Thursday, August 6th, 2015

FOIA Violation Costs Sheriff’s Office About $85,000

The McHenry County Sheriff’s Office was fined $5,000 in addition to approximately $80,000 for the other side’s legal costs and filing fees, after a trial court deemed it to have improperly withheld documents from a Freedom of Information Act (FOIA) request. The FOIA request had been made in 2013 by a local media source to obtain records regarding an internal investigation the then Sheriff had conducted into an alleged wrongdoing by the then Undersheriff. The Sheriff concluded that there had been no wrongdoing by the Undersheriff.

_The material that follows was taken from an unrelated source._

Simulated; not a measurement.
{"formula": "SrMg2Ga4Al", "space_group": "R-3m", "property": "relaxed structure and formation energy", "method": {"name": "r²SCAN", "program": "dft", "known_error": "On alloys and other crystals with few anions or none in our tests, it missed measured formation enthalpies by 0.05 eV per atom and volumes by 1.5% on average. Its competing phases and elements may have used any of our builds. Put on one zero, their energies agreed within 0.13 meV per atom in nine of ten, but about one magnetic run in fifty ended in another state."}, "notes": ["A learned potential took the relaxation's first steps, and DFT finished it. No distortion of lower symmetry was looked for, except any that an order of spins or orbitals brings, so the crystal may be unstable against one.", "The hull is built from a list of measured and predicted phases of these elements, in the same method. Most of those were relaxed by a learned potential and then loosely by DFT, which in a few left the potential's cell as it was.", "The states at the Fermi level are averaged over about 0.1 eV.", "A label such as Ga1 counts that element's sites, in the structure's order.", "Our list of phases has no other structure of this formula, so none was compared."], "structure": {"cell": {"a": 4.663, "c": 27.317}, "sites": [["Sr", "3a", 0, 0, 0], ["Mg", "6c", 0, 0, 0.2339], ["Ga", "6c", 0, 0, 0.1281], ["Ga", "6c", 0, 0, 0.4043], ["Al", "3b", 0, 0, 0.5]], "relaxed_in": "r²SCAN", "before_relaxation": {"source": "a calculated one from the Alexandria database", "space_group": "R-3m", "cell": {"a": 4.753, "c": 27.073}, "sites": [["Sr", "3a", 0, 0, 0], ["Mg", "6c", 0, 0, 0.2363], ["Ga", "6c", 0, 0, 0.128], ["Ga", "6c", 0, 0, 0.4032], ["Al", "3b", 0, 0, 0.5]]}}, "values": {"formation_energy_eV_per_atom": -0.199, "energy_above_hull_meV_per_atom": 145, "cohesive_energy_eV_per_atom": 2.72, "band_gap_eV": 0.0, "states_at_fermi_level_per_eV_per_atom": 0.41, "unenhanced_sommerfeld_coefficient_mJ_per_K2_per_mol_of_atoms": 0.95, "density_g_per_cm3": 4.28, "volume_Å3_per_atom": 21.43, "magnetic_order": "none", "dimensions_of_bonding": 3, "is_polar": false, "nearest_neighbours_Å": {"Ga–Al": 2.62, "Mg–Ga": 2.8, "Sr–Ga": 3.32}, "neighbours": {"Sr": "8 Ga (6 at 3.32 and 2 at 3.50 Å) and 6 Mg at 3.82 Å", "Mg": "7 Ga (6 at 2.80 and 1 at 2.89 Å), 3 Al at 3.26 Å and 3 Sr at 3.82 Å", "Ga1": "4 Mg (3 at 2.80 and 1 at 2.89 Å), 3 Al at 2.89 Å, 6 Ga (3 at 3.11 and 3 at 3.42 Å) and 1 Sr at 3.50 Å", "Ga2": "1 Al at 2.62 Å, 3 Mg at 2.80 Å, 3 Ga at 3.11 Å and 3 Sr at 3.32 Å", "Al": "8 Ga (2 at 2.62 and 6 at 2.89 Å) and 6 Mg at 3.26 Å"}, "lowest_mixture_of_other_formulas": [{"formula": "MgGa", "space_group": "Cmcm", "share_of_atoms": 0.375, "formation_energy_eV_per_atom": -0.173, "structure_is_by_analogy": true}, {"formula": "SrGa2Al2", "space_group": "I4/mmm", "share_of_atoms": 0.312, "formation_energy_eV_per_atom": -0.433, "structure_is_from": "the Materials Project"}, {"formula": "SrMgGa3", "space_group": "I-4m2", "share_of_atoms": 0.312, "formation_energy_eV_per_atom": -0.46, "structure_is_by_analogy": true}], "energy_above_that_mixture_meV_per_atom": 145}, "notes_on_the_results": {"notes": ["The formation energy is relative to fcc Sr (ferromagnetic in r²SCAN, unlike the real metal; the moments lower that metal by about 8 meV per Sr atom), hcp Mg, α-Ga and fcc Al.", "No moments survive from a start with parallel spins."]}, "run_times": {"relaxation_and_ground_state": ["The learned potential PET-MAD, first guess at the structure, which DFT may not use (8 atoms): 11 s on 4 vCPUs (AMD EPYC).", "r²SCAN single point, 4 runs (8 atoms): from 4 s (242 k-points, light settings) to 8 s (578 k-points) on 4 vCPUs, summing to 27 s.", "r²SCAN relaxation, 2 runs (8 atoms): 7 s (578 k-points, 5 steps) and 10 s (256 k-points, 6 steps) on 16 vCPUs (AMD EPYC).", "r²SCAN single point with band energies (8 atoms, 338 k-points, bands at 154 k-points): 5 s on 16 vCPUs (AMD EPYC).", "Together these used 8.4 vCPU-minutes."]}}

The Sheriff’s Office denied the FOIA request, citing exemption from disclosure under the FOIA, stating that the documents were related to the Sheriff’s Office’s adjudication of a disciplinary case (5 ILCS 140/7(1)(n)). The media source then submitted the denial to the Public Access Counselor (PAC) for review, and the PAC issued a non-binding determination that the records should be disclosed because they related to an investigation, not an adjudication. After the Sheriff’s Office still refused to produce the documents, the media source filed suit against the Sheriff’s Office for an alleged FOIA violation.

At trial, the court determined that because a summary of the investigation report had been previously disclosed outside of the Sheriff’s Office, including to a media source, the Sheriff’s Office had waived its asserted FOIA exemption. While the trial court did not order the disclosure of the full report, the award of legal costs was determined to be a reasonable reflection of the time necessary to successfully litigate a FOIA violation. The plaintiff’s attorney had clocked over 300 hours on the case.

The case could still be appealed, and there are several issues that will be of interest to local governments if this case becomes precedential in the Second Appellate District. For example, the FOIA does not define “adjudication” under the cited exemption, and so it is unclear at what point a personnel disciplinary investigation becomes an adjudication. Also at potential issue is whether the entire investigation report should have been disclosed versus only the summary of the report, and whether and on what basis FOIA exemptions may be waived. Until more clarity emerges on these issues, the threat of paying tens of thousands of dollars plus a fine looms large for local governments which are advised to carefully analyze the FOIA exemptions before asserting them in a FOIA response.